That act of imagining beyond precedent extends well beyond manufacturing.

The Man-Machine

More than half a century before today’s AI era, German techno pioneers Kraftwerk were imagining a future that had yet to arrive. Beginning in the late 1960s and early 1970s, they envisioned a world in which robotic performances could take place simultaneously around the globe.

To create their distinctly futuristic sound—one that would go on to underpin much of techno and hip-hop—they modified existing technologies and, in some cases, built their own instruments when nothing commercially available produced the sound they envisioned. Like the engineers at Czinger and Allonic decades later, they were unwilling to accept the limitations of existing tools when pursuing something genuinely new.

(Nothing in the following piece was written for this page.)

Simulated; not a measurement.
{"formula": "Sc5Ru4Cd", "space_group": "P4/mmm", "property": "electric field gradients and quadrupole couplings", "method": {"name": "r²SCAN", "program": "dft", "known_error": "In our tests on 74 crystals, 83 quadrupole couplings of various elements lay typically 10% from the measured ones, and within 25% four times in five, though small ones can be far off."}, "notes": ["The gradients are for atoms at rest. Vzz is the tensor's principal value of largest size. A coupling is the size of eQVzz/h, for the isotope's tabulated quadrupole moment Q (Stone, IAEA, INDC(NDS)-0833, 2021). A site's number counts its element's sites in the structure's order."], "caution": "Some of these results are doubtful; see the notes after them.", "values": {"sites": {"Sc1": {"Vzz_1e21_V_per_m2": 0.06, "asymmetry": 0.0, "Vzz_axis": "along c", "isotope": "45Sc", "quadrupole_coupling_size_MHz": 0.346, "highest_NQR_line_MHz": 0.074}, "Sc2": {"Vzz_1e21_V_per_m2": -0.02}, "Sc3": {"Vzz_1e21_V_per_m2": 1.56, "asymmetry": 0.0, "Vzz_axis": "along c", "isotope": "45Sc", "quadrupole_coupling_size_MHz": 8.27, "highest_NQR_line_MHz": 1.77}, "Ru1": {"Vzz_1e21_V_per_m2": -0.34, "asymmetry": 0.0, "isotope": "101Ru", "quadrupole_coupling_size_MHz": 3.8, "highest_NQR_line_MHz": 1.14}, "Ru2": {"Vzz_1e21_V_per_m2": 3.52, "asymmetry": 0.0, "isotope": "101Ru", "quadrupole_coupling_size_MHz": 39.2, "highest_NQR_line_MHz": 11.7}, "Cd": {"Vzz_1e21_V_per_m2": -4.1, "asymmetry": 0.0}}}, "structure": {"cell": {"a": 3.224, "c": 16.777}, "sites": [["Sc", "1a", 0, 0, 0], ["Sc", "2g", 0, 0, 0.1878], ["Sc", "2g", 0, 0, 0.373], ["Ru", "2h", 0.5, 0.5, 0.0956], ["Ru", "2h", 0.5, 0.5, 0.2873], ["Cd", "1d", 0.5, 0.5, 0.5]], "relaxed_in": "r²SCAN", "starting_structure": "a calculated one from the Open Quantum Materials Database"}, "ground_state": {"method": "r²SCAN", "program": "dft", "energy_above_hull_meV_per_atom": 0, "magnetic_order": "none"}, "notes_on_the_results": {"notes": ["At Sc1, a coarser mesh of k-points changes the gradient by 24%.", "At Ru1, Ru2 and Cd, a coarser mesh of k-points may change the gradient by up to a quarter, or by 0.04 × 10²¹ V/m² where it is small.", "At Sc2 the asymmetry comes out as 0.00, with Vzz along c, and 45Sc's coupling and highest NQR line as 0.083 and 0.018 MHz. Only Vzz is given as a value, and it shows only that the gradient is near zero, since in a metal so small a one may be mostly the k-mesh's noise."]}, "run_times": {"this_property": ["r²SCAN single point with electric field gradients, 2 runs (10 atoms): 13 s (1,176 k-points) and 23 s (2,352 k-points) on 16 vCPUs (Intel Xeon)."]}}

Cycling enthusiasts, their 1978 album The Man-Machine explored the relationship between humans and technology as force multipliers. Cycling represents the ultimate “man-machine” philosophy: the perfect union of human athleticism and mechanical propulsion. When a human rides a bicycle, they become the most energy-efficient traveler in the animal kingdom. Founding member Ralf Hütter famously described cycling as constant forward motion, declaring: “He who stops falls over.” Like a shark, it’s move forward or perish.

Bridging the Chasm

This, then, is the lens through which to view AI. It is the human envisioning the bicycle before riding it into a brave new future. It’s sea-change innovation in the absence of meaningful precedent. Yes, AI can help iterate and evolve. It can accelerate the path to advancement at breakneck speed.

What it still can’t do, at least not yet, is execute a true net-new rethink without the right person at the controls bridging the chasm where precedent does not exist. That human-in-the-loop remains, at least for the foreseeable future, indispensable to our AI-powered future.